EX-99.1 4 dex991.htm UNAUDITED PRO FORMA CONSOLIDATED FINANCIAL DATA Prepared by R.R. Donnelley Financial -- Unaudited Pro Forma Consolidated Financial Data
 
EXHIBIT 99.1
 
UNAUDITED PRO FORMA CONSOLIDATED FINANCIAL DATA
 
On November 28, 2001, we acquired Discount Auto Parts, Inc. Upon consummation of the acquisition, Discount became a wholly owned subsidiary of Advance Auto Parts, Inc. We filed a registration statement with respect to the shares of our common stock issued in the Discount acquisition. As a result, we became a publicly traded company on November 29, 2001.
 
Unless the context otherwise requires, “Advance,” “we,” “us,” “our” and similar terms refer to Advance Auto Parts, Inc., its predecessor, its subsidiaries and their respective operations.
 
The following pro forma consolidated financial data has been prepared by our management by applying pro forma adjustments to the historical consolidated financial statements of us and Discount and the related notes thereto after giving effect to the Discount acquisition and related financing transactions, our contemplated underwritten public offering and the application of approximately $89.1 million in net proceeds that we expect to receive from that offering to repay outstanding indebtedness. The pro forma adjustments, which are based upon available information and upon certain assumptions that our management believes are reasonable, are described in the accompanying notes. The unaudited  pro forma consolidated statement of operations combines our consolidated statement of operations for the year ended December 29, 2001 (comprising fifty-two weeks and including Discount’s four-week results from December 2, 2001) with the Discount unaudited consolidated income statement for the eleven-month period ended November 27, 2001 (comprising forty-seven weeks), to reflect the Discount acquisition and related financing transactions, our contemplated underwritten public offering and the application of the net proceeds to be received by us to repay outstanding indebtedness as if such transactions had been consummated and were effective as of December 31, 2000. Our year ends on the Saturday closest to December 31 of each year, while Discount’s year ends on the Tuesday closest to May 31 of each year. Accordingly, for purposes of the pro forma consolidated statements of operations, comparable annual period results for the respective companies have been combined in order to provide comparable results for the periods presented.
 
The financial effects to us of the Discount acquisition as presented in the pro forma consolidated financial data are not necessarily indicative of our consolidated financial position or results of operations which would have been obtained had the Discount acquisition actually occurred on the date described above, nor are they necessarily indicative of the results of future operations. The pro forma consolidated financial data should be read in conjunction with the notes hereto, which are an integral part hereof, the consolidated historical financial statements of us and the notes thereto.

* Goal of the exercise:
According to the pro forma financial data document, on which day does Discount's year end?

* Study material:
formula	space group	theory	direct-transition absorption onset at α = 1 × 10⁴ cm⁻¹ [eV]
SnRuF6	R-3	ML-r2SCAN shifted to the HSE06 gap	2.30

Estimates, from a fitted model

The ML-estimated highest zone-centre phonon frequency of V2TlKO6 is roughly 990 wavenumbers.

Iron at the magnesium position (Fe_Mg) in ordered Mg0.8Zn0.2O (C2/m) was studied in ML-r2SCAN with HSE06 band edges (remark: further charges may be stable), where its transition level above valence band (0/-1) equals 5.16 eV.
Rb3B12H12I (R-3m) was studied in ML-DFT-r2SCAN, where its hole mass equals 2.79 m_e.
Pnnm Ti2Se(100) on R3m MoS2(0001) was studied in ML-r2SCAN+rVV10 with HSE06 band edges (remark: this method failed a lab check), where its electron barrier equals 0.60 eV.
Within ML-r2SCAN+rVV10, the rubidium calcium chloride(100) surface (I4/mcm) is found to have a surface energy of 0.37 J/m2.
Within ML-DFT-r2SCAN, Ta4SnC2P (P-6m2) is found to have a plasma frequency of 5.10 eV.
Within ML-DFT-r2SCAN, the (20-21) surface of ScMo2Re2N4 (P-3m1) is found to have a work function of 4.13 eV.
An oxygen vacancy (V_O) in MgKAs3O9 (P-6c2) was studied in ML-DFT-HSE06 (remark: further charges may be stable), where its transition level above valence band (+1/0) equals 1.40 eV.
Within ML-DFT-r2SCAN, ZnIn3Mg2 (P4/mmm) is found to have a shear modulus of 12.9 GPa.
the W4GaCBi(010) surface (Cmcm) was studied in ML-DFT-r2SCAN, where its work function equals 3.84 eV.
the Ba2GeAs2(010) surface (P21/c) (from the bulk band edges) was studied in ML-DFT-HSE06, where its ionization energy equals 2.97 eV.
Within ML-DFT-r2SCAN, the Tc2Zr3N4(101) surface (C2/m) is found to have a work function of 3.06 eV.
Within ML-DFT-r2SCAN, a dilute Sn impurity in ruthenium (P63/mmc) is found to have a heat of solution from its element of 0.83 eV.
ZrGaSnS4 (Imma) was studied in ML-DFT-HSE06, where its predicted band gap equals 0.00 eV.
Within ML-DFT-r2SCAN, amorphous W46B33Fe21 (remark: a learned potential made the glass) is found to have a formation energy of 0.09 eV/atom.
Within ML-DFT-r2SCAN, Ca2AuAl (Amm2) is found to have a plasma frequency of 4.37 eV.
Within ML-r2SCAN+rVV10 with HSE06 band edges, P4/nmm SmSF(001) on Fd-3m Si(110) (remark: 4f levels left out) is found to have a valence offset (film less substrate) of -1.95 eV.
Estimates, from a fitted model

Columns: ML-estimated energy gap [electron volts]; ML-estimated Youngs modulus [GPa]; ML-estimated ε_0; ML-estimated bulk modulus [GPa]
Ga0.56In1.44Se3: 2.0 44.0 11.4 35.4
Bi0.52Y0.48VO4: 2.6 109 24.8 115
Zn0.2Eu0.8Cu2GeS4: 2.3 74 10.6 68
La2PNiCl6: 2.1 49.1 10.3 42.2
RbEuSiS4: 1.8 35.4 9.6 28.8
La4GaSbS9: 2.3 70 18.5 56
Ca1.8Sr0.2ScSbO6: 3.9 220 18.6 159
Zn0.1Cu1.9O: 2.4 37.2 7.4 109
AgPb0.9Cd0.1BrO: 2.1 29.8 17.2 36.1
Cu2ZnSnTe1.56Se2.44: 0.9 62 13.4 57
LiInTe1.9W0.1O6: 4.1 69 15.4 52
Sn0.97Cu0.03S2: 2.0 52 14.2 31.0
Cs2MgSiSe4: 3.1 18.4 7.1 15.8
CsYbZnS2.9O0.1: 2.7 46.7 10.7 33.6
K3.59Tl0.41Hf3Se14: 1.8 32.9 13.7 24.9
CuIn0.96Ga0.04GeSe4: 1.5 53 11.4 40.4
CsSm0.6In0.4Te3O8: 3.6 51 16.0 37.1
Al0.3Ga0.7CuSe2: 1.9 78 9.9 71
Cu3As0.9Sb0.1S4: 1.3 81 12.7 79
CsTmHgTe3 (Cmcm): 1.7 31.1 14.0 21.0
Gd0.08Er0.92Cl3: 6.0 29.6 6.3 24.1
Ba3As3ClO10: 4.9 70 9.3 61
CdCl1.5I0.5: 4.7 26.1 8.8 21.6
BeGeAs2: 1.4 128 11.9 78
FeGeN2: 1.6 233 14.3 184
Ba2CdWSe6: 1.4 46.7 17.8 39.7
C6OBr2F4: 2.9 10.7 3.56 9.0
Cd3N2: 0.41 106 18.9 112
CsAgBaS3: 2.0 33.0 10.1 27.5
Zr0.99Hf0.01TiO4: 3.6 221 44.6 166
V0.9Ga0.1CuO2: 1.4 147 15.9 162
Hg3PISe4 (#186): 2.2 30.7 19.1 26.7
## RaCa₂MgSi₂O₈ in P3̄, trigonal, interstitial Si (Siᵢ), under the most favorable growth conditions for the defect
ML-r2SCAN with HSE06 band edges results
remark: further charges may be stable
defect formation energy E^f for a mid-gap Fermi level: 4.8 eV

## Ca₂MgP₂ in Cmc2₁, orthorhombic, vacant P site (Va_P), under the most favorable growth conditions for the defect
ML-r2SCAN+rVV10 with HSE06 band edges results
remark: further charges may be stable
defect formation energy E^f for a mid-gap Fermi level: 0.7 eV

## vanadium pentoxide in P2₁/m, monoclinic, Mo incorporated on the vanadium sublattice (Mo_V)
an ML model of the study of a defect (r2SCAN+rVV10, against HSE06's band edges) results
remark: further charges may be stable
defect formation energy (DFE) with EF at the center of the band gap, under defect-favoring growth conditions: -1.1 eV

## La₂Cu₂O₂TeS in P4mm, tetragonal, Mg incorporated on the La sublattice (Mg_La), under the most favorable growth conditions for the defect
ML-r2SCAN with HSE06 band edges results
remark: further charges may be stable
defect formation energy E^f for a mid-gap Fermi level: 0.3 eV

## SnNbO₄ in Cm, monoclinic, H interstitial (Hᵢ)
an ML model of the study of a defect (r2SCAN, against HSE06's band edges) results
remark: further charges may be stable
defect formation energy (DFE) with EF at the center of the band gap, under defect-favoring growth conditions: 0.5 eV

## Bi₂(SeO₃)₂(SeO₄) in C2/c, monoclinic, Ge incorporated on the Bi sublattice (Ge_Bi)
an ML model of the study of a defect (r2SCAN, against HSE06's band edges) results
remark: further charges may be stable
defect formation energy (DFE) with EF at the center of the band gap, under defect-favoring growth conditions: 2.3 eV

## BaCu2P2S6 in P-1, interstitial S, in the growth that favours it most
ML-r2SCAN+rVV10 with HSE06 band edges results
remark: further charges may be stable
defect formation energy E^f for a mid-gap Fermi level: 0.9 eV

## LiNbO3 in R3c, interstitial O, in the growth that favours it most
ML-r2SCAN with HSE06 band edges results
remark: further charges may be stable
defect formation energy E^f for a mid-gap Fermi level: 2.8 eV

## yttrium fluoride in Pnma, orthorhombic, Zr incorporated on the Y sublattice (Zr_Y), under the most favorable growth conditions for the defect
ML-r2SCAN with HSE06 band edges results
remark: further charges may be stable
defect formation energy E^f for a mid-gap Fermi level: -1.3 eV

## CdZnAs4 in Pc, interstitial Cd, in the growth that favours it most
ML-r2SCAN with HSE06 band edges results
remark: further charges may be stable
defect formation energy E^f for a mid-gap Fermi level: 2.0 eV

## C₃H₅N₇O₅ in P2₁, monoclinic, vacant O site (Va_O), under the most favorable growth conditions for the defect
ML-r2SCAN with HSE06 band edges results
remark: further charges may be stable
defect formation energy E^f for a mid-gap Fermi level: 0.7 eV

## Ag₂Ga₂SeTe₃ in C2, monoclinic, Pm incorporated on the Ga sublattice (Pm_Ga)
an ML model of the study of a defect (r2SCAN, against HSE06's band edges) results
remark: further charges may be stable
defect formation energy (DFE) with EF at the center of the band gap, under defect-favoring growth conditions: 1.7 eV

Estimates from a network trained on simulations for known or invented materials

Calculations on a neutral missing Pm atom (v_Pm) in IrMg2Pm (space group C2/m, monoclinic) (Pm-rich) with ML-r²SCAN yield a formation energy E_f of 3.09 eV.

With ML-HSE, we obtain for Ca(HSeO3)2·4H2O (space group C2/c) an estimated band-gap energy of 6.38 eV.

...

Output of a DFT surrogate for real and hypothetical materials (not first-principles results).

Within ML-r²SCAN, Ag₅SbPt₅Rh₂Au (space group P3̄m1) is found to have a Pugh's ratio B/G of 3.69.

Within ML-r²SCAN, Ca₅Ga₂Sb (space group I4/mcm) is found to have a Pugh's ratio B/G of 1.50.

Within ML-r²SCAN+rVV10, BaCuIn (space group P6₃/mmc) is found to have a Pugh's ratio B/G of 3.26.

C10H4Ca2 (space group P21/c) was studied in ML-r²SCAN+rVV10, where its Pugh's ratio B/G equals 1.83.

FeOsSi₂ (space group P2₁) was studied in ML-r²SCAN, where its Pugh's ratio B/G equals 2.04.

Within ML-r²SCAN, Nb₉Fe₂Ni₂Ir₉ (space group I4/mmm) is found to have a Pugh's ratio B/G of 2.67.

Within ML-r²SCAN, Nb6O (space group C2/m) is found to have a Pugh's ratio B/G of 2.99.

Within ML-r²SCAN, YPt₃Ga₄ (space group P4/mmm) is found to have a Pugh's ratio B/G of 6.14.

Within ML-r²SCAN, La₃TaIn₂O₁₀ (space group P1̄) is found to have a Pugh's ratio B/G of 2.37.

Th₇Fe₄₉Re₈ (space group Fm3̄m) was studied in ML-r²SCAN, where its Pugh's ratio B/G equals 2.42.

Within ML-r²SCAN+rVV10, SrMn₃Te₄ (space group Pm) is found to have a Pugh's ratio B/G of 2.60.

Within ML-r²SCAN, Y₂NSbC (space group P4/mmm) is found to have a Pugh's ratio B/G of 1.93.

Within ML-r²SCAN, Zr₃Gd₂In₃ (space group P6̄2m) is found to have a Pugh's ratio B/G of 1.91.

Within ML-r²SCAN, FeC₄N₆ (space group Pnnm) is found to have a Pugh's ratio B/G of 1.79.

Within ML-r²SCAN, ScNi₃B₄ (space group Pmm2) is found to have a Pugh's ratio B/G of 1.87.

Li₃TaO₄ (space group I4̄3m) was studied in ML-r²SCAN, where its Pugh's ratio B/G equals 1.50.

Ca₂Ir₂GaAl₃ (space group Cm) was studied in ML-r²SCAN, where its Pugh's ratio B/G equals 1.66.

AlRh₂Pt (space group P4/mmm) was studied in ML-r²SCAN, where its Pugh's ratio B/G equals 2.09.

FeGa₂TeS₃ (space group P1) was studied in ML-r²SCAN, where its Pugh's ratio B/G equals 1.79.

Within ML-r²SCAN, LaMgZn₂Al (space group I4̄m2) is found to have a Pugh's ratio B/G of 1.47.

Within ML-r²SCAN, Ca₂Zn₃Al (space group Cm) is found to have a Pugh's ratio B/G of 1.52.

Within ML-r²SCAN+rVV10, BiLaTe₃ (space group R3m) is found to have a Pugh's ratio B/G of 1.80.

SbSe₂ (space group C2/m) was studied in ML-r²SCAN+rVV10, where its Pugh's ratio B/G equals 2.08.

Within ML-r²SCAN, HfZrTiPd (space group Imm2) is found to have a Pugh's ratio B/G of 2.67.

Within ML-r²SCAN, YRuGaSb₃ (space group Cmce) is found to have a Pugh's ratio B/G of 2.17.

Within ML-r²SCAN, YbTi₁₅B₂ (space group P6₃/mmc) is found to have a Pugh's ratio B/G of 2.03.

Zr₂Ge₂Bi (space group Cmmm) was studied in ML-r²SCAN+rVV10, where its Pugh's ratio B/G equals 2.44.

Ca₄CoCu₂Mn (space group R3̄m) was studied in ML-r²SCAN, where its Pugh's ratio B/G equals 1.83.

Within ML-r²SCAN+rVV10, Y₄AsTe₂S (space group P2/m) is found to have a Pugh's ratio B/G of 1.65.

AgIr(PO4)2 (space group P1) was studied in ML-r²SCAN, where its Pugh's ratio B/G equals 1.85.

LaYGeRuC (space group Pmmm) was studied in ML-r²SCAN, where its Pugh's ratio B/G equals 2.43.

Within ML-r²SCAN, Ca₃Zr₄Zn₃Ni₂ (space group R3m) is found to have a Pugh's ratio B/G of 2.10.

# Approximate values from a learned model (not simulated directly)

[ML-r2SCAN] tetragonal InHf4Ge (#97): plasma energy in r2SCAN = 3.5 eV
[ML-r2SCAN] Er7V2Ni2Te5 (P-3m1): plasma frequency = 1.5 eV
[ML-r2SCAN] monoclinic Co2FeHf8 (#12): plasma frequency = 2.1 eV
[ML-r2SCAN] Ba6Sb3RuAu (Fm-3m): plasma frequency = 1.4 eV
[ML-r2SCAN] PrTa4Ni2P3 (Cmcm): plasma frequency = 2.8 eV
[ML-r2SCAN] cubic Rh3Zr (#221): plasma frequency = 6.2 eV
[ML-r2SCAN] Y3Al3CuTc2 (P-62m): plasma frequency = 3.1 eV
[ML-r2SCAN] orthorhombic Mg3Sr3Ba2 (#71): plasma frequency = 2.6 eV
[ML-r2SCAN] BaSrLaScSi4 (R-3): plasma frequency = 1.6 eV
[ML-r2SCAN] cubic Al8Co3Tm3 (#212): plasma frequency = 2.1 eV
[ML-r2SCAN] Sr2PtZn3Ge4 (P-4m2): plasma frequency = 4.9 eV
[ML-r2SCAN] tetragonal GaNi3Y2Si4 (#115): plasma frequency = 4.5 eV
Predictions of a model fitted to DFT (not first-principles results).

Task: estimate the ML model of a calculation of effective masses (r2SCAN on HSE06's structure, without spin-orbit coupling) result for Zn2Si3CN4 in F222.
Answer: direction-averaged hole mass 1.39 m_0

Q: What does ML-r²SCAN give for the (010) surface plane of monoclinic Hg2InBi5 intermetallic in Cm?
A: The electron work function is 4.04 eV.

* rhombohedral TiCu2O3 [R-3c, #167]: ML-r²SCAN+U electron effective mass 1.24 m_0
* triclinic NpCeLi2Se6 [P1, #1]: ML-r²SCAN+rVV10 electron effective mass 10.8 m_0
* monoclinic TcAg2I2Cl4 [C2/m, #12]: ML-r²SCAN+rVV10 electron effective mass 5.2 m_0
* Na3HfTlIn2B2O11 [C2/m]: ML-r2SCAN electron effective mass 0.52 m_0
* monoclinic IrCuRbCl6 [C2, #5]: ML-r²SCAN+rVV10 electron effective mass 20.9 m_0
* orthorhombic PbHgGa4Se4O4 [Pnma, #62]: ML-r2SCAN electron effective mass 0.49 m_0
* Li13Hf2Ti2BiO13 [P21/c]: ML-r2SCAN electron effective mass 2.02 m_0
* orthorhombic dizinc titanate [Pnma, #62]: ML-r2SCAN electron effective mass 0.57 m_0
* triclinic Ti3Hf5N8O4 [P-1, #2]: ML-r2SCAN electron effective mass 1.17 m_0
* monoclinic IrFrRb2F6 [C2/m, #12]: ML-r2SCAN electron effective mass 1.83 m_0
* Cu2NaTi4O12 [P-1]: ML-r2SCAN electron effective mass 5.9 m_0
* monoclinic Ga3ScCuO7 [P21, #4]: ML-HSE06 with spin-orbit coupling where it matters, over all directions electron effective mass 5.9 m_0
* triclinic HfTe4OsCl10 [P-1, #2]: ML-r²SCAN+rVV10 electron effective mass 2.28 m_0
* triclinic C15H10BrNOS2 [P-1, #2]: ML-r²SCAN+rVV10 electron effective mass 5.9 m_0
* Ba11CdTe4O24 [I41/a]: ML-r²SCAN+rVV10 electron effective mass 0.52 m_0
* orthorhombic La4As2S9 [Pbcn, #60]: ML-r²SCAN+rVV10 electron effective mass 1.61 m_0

* Reply:
On the Tuesday closest to May 31 of each year.